Michelangelo Buonarroti was only 26 years old when he was ordered to sculpt a colossal statue to crown the Cathedral of Santa Maria del Fiore, a challenge many that artists refused to accept given its sheer size and the low quality of the chosen marble block.
Buonarroti, who had already demonstrated his talent a few years earlier by sculpting the Pieta in 1499, accepted the commission, and started chiseling away at the rock in 1501.
The statue recreates the biblical king David before facing the giant Goliath, but, unlike other artists –such as Donatello – who represented him as triumphant, Michelangelo decided to immortalize the knight as a man prepared for battle with a slingshot on his shoulder.
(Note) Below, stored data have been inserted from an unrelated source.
{"compound": "tetragonal ordered KNaSe0.5Te0.5", "space_group": "P4mm", "method": "PBEsol", "lowest q = 0 optical phonon frequency ν_opt (minus sign if imaginary) [cm-1]": 68.32, "mean clamped-ion dielectric constant": 4.191, "static refractive index n(0) averaged over directions": 2.047, "optical anisotropy Δn (n_e − n_o)": -0.022}
{"compound": "cubic Nb3Zn", "space_group": "Pm-3n", "method": "HSE06", "computed VBM–CBM gap [eV]": 0.00}
{"compound": "rhombohedral Ca2Pd3Zn", "space_group": "R-3m", "method": "r²SCAN", "resistivity ρ at 300 K [uOhm cm]": 10.0}
{"compound": "tetragonal ZrNbAs", "space_group": "I4/mmm", "system": "biaxial ε_∥ = +0.8%, (001) plane", "method": "HSE06", "remark": "without LO-TO splitting", "top zone-centre optical mode [cm-1]": 282}
{"compound": "rhombohedral TiNiSi4", "space_group": "R-3m", "method": "PET-OMAD-S (machine-learned potential)", "G_H [GPa]": 69.21, "isotropic Young's modulus in the Voigt–Reuss–Hill (VRH) scheme [GPa]": 177.8, "stiffness matrix element C11 [GPa]": 208.3, "stiffness matrix element C12 [GPa]": 109.7, "stiffness matrix element C13 [GPa]": 85.44, "stiffness matrix element C33 [GPa]": 260.0}
{"compound": "monoclinic LiSePS", "space_group": "Pm", "method": "HSE06", "G_H [GPa]": 22.16, "isotropic Young's modulus in the Voigt–Reuss–Hill (VRH) scheme [GPa]": 53.77, "Voigt-Reuss-Hill Poisson ratio ν_VRH": 0.213, "longitudinal acoustic velocity (polycrystalline average) [km/s]": 4.370, "speed of sound (shear waves, polycrystal) [km/s]": 2.638, "Debye temperature from elastic constants [K]": 323.0}
{"compound": "CaFeMnP2", "space_group": "I-4m2", "method": "r²SCAN", "compression modulus [GPa]": 93}
{"compound": "orthorhombic LaNiO3", "space_group": "Imma", "system": "shear strain of +1.5% between the [010] and [001] directions", "method": "PET-MAD-S 1.6 (machine-learned potential)", "E_strained − E_unstrained [meV per atom]": 0.737, "stress in shear [GPa]": 1.371}
{"compound": "trigonal Au2In2Sb", "space_group": "P-3m1", "system": "uniaxially strained by -4.5% along [11-20], zero transverse strain", "method": "LDA", "DOS within ~0.2 eV of E_F [states/eV per atom]": 0.370}
{"compound": "CsRb2BiF6", "space_group": "R3", "system": "-1% biaxial strain in the (0001) plane", "method": "HSE06", "volume per atom [Å³/atom]": 24.1}
{"compound": "trigonal Hf2TiNbN4", "space_group": "P3m1", "method": "PBEsol", "lowest q = 0 optical phonon frequency ν_opt (minus sign if imaginary) [cm-1]": 98.42, "basal-plane ρ_e-ph at 300 K [uOhm cm]": 97.94, "phonon-induced electrical resistivity in the c direction at 300 K [uOhm cm]": 15.02, "electron-phonon mass enhancement parameter λ": 0.479, "electron mean free path at 300 K [nm]": 4.363}
{"compound": "tetragonal AgAlGeS4", "space_group": "I-4", "method": "r2SCAN+D3(BJ)", "electron band mass [m_0]": 0.31}
{"compound": "rock-salt InAs", "space_group": "Fm-3m", "experiment": "InAs (F-43m): volume 27.79 Å³/atom (diffraction)", "method": "PET-OMAD-S (machine-learned potential)", "volume per atom [Å³/atom]": 22.6}
{"compound": "rhombohedral Mg2GeZn2O5", "space_group": "R3m", "system": "at the lattice parameters of Mg2CdZn2O5", "method": "MACE-MPA-0 (machine-learned potential)", "remark": "without LO-TO splitting", "top zone-centre optical mode [cm-1]": 544}
{"compound": "orthorhombic BeCdZn2S4", "space_group": "Amm2", "method": "vdW-DF2", "computed direct band gap [eV]": 1.579}
{"compound": "BeMg3Te4", "space_group": "Cm", "method": "r²SCAN", "static ε_r": 7.9}
{"compound": "cubic Li3N", "space_group": "Pm-3m", "method": "HSE06", "computed direct band gap [eV]": 2.639}
{"compound": "cubic Sc2ZnPd", "space_group": "Fm-3m", "method": "PBEsol+DMFT", "computed VBM–CBM gap [eV]": 0.00}
{"compound": "KNaSnF6", "space_group": "P312", "method": "PBEsol", "static ε_r": 4.7}
{"compound": "tetragonal NaCd2AlS4", "space_group": "I-42m", "system": "at the lattice parameters of NaMg2AlS4", "method": "MACE-MPA-0 (machine-learned potential)", "lowest q = 0 optical phonon frequency ν_opt (minus sign if imaginary) [cm-1]": 49.34}
{"compound": "tetragonal HfW5Ga2", "space_group": "P-4m2", "method": "PBEsol", "remark": "without LO-TO splitting", "top zone-centre optical mode [cm-1]": 267}
{"compound": "orthorhombic CaZrO3", "method": "r²SCAN", "remark": "without LO-TO splitting", "top zone-centre optical mode [cm-1]": 770}
{"compound": "ScAgCuSn", "space_group": "F-43m", "method": "LDA", "DOS within ~0.2 eV of E_F [states/eV per atom]": 0.348, "mean Fermi velocity ⟨v_F⟩ [10⁵ m/s]": 7.202}
{"compound": "orthorhombic CsLi2F3", "space_group": "Immm", "system": "at the lattice parameters of RbLi2F3", "method": "mBEEF", "computed VBM–CBM gap [eV]": 8.32}
{"compound": "monoclinic ordered VSe1.25S0.75", "space_group": "Cm", "method": "rVV10", "ΔH_f [eV atom⁻¹]": -0.76}
{"compound": "cubic perovskite SrFeO3", "system": "under uniaxial strain of +1.5% in the [001] direction", "experiment": "unstrained SrFeO3 (Pm-3m): saturation moment per atom 0.7 μB (in a saturating field, 4 K, pulsed-field magnetization along [111])", "method": "LDA+U", "net magnetic moment μ [μB/atom]": 0.83}
{"compound": "tetragonal Nb2Ni", "space_group": "I4/mcm", "method": "HSE12", "volume per atom [Å³/atom]": 15.4}
{"compound": "hexagonal Fe3PbSn2", "space_group": "P6/mmm", "method": "r²SCAN", "remark": "not the ground state; doubtful", "volume per atom [Å³/atom]": 18.9}
{"compound": "orthorhombic Cr2Mn", "space_group": "Cmcm", "system": "biaxial ε_∥ = -1.6%, (010) plane", "method": "PBEsol+DMFT", "maximum dynamically screened moment of a d shell in the paramagnetic state [Bohr magnetons]": 0.370, "maximum equal-time d-shell moment [Bohr magnetons]": 1.979, "ratio of the quasiparticle effective mass to the band mass": 1.358}
{"compound": "tetragonal PdAu2Zn", "space_group": "I-4m2", "system": "at the lattice parameters of NiAu2Zn", "method": "r²SCAN", "DOS within ~0.2 eV of E_F [states/eV per atom]": 0.227, "mean Fermi velocity ⟨v_F⟩ [10⁵ m/s]": 11.70, "ħω_p (directional average) [eV]": 7.479, "in-plane Drude plasma frequency [eV]": 6.528, "Drude plasma energy ħω_p along the c axis [eV]": 9.088, "product of resistivity and electron mean free path, averaged over directions [10⁻¹⁶ Ω m²]": 10.43}
{"compound": "CsKRb2Mg4Bi4", "space_group": "I4mm", "method": "LDA", "remark": "without LO-TO splitting", "top zone-centre optical mode [cm-1]": 257}
{"compound": "orthorhombic KHg2InSe4", "space_group": "I222", "method": "PBEsol", "volume per atom [Å³/atom]": 30.1}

The young king was represented completely naked, brave and vigorous, a perfect allegory of the power and independence of the Florentines.
Michelangelo spent three years finishing the project and received a payment of 400 ducats (gold coins).
When the David was revealed to the city on September 8, 1504, it evoked almost universal admiration for the apparent harmony and perfection in all the details, even in the statue’s veins and tendons.
The sculpture, 517 centimeters high and weighing 5,560 kilos, the first colossus since Antiquity, would not end up on the heights of the cathedral, but at the foot of the Palazzo Vecchio (Old Palace) following a decision by an artists’ commission, which included names such as Leonardo Da Vinci and Sandro Botticelli.
Michelangelo would go on to produce other masterpieces such as “Moses” (1513) and the Sistine Chapel frescoes.
The colossus was moved to the Accademia Gallery in 1813, after witnessing several upheavals in the city’s history and suffering damage.
Even today, despite being placed under shelter and taken care of, the statue continues to face possible threats, including that of an earthquake.